Friday, January 25, 2008

Pass the Retcon, I'm Feeling Mmemonic

In the category Warped Minds Think Alike, Thought Balloonists discussed Immortal Iron Fist's story structure (Part I, Part II). Where I coined the term "Bubble World", Craig and Charles use "Pile-Up", an additive use of continuity both OUTWARD and BACKWARD in this case. Charles is even reminded of Starman, which has been in the pipeline since my first article (look for it soon on an Internet near you!). Thanks for Chris Roberson for getting us together.

Now one of the Thought Balloonists' contentions is that Immortal Iron Fist is essentially a retcon. That if we look at Iron Fist's entire publishing history, we won't find the other cities competing in the Heavenly Convergence Tournament. We won't find a "Golden Age" Iron Fist, or Iron Fists going back to ancient times. Indeed we won't.

I'll say this: All shared universe comics are being continually retconned, all the time.

I'm not just talking about the big retcon events (DC's Crises and Marvel's One More Days), or about shifting paradigms on second-string characters whom we "didn't know much about so it's ok to do a big reveal that Changes Everything(TM)" (like Iron Fist). I'm also talking about the minute and not-so-minute differences in any character's history caused by long-term publishing at the hands of various creators.

Long-term publishing of any character means his or her origin must be continually retconned lest he or she dies of old age. The sliding scale of time most characters have to put up with means they'll celebrate Christmas 10 or more time a year, will see the President of the U.S. change 5 times while they finish college, started out fighting the communists, and can be heard calling their friends "daddy-o" when they were reasonably born no earlier than 1978. Comics taking place in the "present" continually retcon the character's history to reflect a present-centric view. That anyone can stuff decades of history into a character's 10-year (at most) career is a whole other issue.

Long-term publishing also means different creators will have left their fingerprints on characters and concepts, tweaking or changing their natures and personalities, slightly to outrageously. Can all these discrepancies be reconciled? One extreme case study is Batman who has probably been handled by more creators than anyone. Even if we leave out the "Elseworld" stuff, can we reconcile the human, beatable Batman and the unstoppable genius of the JLA? Sometimes he's an angry force of nature, sometimes he's got a sense of humor, sometimes he's fun-loving, sometimes he's planning his friends' overthrow, sometimes he's a loner, sometimes he wants to start the Outsiders, etc. His speech patterns change. Every time someone writes Batman, he's slightly different, necessarily so. A continuous and coherent personality cannot be maintained across multiple writers.

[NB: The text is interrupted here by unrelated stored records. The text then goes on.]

First-principles data

gaseous SiCl(OH) (name: chloro(hydroxo)silicon) was studied in ωB97M-V//ωB97X-D3(BJ), where its change in the cation's energy on relaxing from the neutral's geometry equals -0.68 eV and its change in the anion's energy on relaxing from the neutral's geometry equals -0.25 eV.

gaseous PbF4 (name: lead tetrafluoride) was studied in ωB97M-V//ωB97X-D3(BJ), where its change in the cation's energy on relaxing from the neutral's geometry equals -1.31 eV and its change in the anion's energy on relaxing from the neutral's geometry equals -0.74 eV.

Within ωB97M-V//ωB97X-D3(BJ), gaseous NbO2Br (name: bromodioxoniobium) is found to have a change in the cation's energy on relaxing from the neutral's geometry of -0.41 eV and a change in the anion's energy on relaxing from the neutral's geometry of -0.18 eV.

gaseous tfac (name: the neutral radical of the trifluoroacetylacetonato ligand) was studied in ωB97M-V//ωB97X-D3(BJ), where its change in the cation's energy on relaxing from the neutral's geometry (the cation is rearranged) equals -1.50 eV and its change in the anion's energy on relaxing from the neutral's geometry equals -0.30 eV.

Within ωB97M-V//ωB97X-D3(BJ), gaseous NFBr2 (name: dibromofluoroamine) is found to have a change in the cation's energy on relaxing from the neutral's geometry of -0.76 eV and a change in the anion's energy on relaxing from the neutral's geometry (the anion is much stretched) of -1.28 eV.

gaseous CoCl2 (name: cobalt dichloride) was studied in ωB97M-V//ωB97X-D3(BJ), where its change in the cation's energy on relaxing from the neutral's geometry equals -0.10 eV and its change in the anion's energy on relaxing from the neutral's geometry equals -0.06 eV.

gaseous Ru(dmbd) (name: (2,3-dimethylbutadiene)ruthenium) was studied in ωB97M-V//ωB97X-D3(BJ), where its change in the cation's energy on relaxing from the neutral's geometry equals -0.18 eV and its change in the anion's energy on relaxing from the neutral's geometry equals -0.01 eV.

Within ωB97M-V//ωB97X-D3(BJ), gaseous SbCl3(NH3) (name: amminetrichloroantimony) is found to have a change in the cation's energy on relaxing from the neutral's geometry of -0.68 eV.

gaseous Hf(NMe2)2(OiPr) (name: bis(dimethylamido)(isopropoxo)hafnium) was studied in ωB97M-V//ωB97X-D3(BJ), where its change in the cation's energy on relaxing from the neutral's geometry equals -0.27 eV and its change in the anion's energy on relaxing from the neutral's geometry equals -0.06 eV.

Within ωB97M-V//ωB97X-D3(BJ), gaseous LaCp2 (name: bis(cyclopentadienyl)lanthanum) is found to have a change in the cation's energy on relaxing from the neutral's geometry of -0.02 eV.

Within ωB97M-V//ωB97X-D3(BJ), gaseous W(CO)4(PH3) (name: tetracarbonyl(phosphine)tungsten) is found to have a change in the cation's energy on relaxing from the neutral's geometry of -0.23 eV and a change in the anion's energy on relaxing from the neutral's geometry of -0.17 eV.

gaseous ZrHCl2 (name: dichlorohydridozirconium) was studied in ωB97M-V//ωB97X-D3(BJ), where its change in the cation's energy on relaxing from the neutral's geometry equals -0.39 eV.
DFT results

Experiment gives Si3N4 (P63/m) at ambient pressure a volume of 10.39 Å³/atom (150 K, diffraction). At the DFT-PBEsol level, β-Si₃N₄ [P6₃/m] (pressure: 9 GPa) shows an average volume per atom of 10 Å³ per atom. According to DFT-PBEsol, GeSi2O6 [C2] (-0.5% biaxial strain in the (001) plane) has an average volume per atom of 13 Å³ per atom. At the GFN1-xTB (tight binding) level, SnSi₃ [P3m1] (pressure: 2 GPa) shows an average volume per atom of 24 Å³ per atom. At the rigid-ion Morse (force field) level, Mg2SnGeO6 [R3] (-1.6% uniaxial strain along [1-100]) shows an average volume per atom of 11 Å³ per atom. According to DFT-PBE, NiW₄Zr₆Hf₃ [P6₃/mmc] has an average volume per atom of 20 Å³ per atom. At the DFT-PBE level, CuYKO₃ [Imm2] shows an average volume per atom of 14 Å³ per atom. In the lab, unstrained ScB12 (Fm-3m) shows a volume of 7.80 Å³/atom (diffraction). According to LAK, ScB12 [Fm-3m] (-1.5% biaxial strain in the (110) plane) has an average volume per atom of 8 Å³ per atom. At the Stillinger-Weber (force field) level, ZnHgSe₂ [P3m1] shows an average volume per atom of 25 Å³ per atom. At the DFT-PBEsol level, Sn₄Ge₃C [Pm] shows an average volume per atom of 25 Å³ per atom. In experiments on LiMgAuSn (F-43m), the volume is 16.89 Å³/atom (diffraction). At the DFT-PBEsol level, LiMgAuSn [F-43m] shows an average volume per atom of 18 Å³ per atom. At the DFT (LDA) level, Ge₂Sc₂Te₅ [P3̄m1] shows an average volume per atom of 27 Å³ per atom. At the MACE-MPA-0 (machine-learned potential) level, BaSnZr2O6 [P4/mmm] shows an average volume per atom of 15 Å³ per atom. According to DFT-PBE, Co₂GeSi [P2₁] (uniaxial strain ∥ [001]: -1.5%) has an average volume per atom of 12 Å³ per atom. Measurements on CdS (F-43m) find a volume of 24.81 Å³/atom (diffraction). At the DFT (LDA) level, rock-salt CdS [Fm-3m] shows an average volume per atom of 20 Å³ per atom. According to DFT-PBEsol, GaScO₃ [R3̄] (R3̄-ordered, unlike-pair fraction 25%) has an average volume per atom of 11 Å³ per atom. According to DFT-PBE, Pb₅Si₃C₄ [Pm] has an average volume per atom of 23 Å³ per atom.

And what about artists? They bring something to a character's look, motion and world. There have been as many Gotham Cities as there have been artists to render them. A very small change in costume from one artist to the next (say, the design of a belt buckle) isn't a major retcon, but it is a retcon.

Fandom is clearly obsessed with continuity or massive event retcons wouldn't be mandated by Editorial. As pop culture historians and collectors of stories, we have an inherent need to know where things fit and what is canon. While it is patently ridiculous, it is (an essential?) part of the hobby. But there is it: None of it actually makes sense as a continuous "pile-up" or "bubble" because of the inherent nature of the medium.

I should take another look at Grant Morrison's Hypertime theory, since it claims to fit even this minor, subconscious retconning into a logical schematic, but isn't it just the retcon to address all retcons?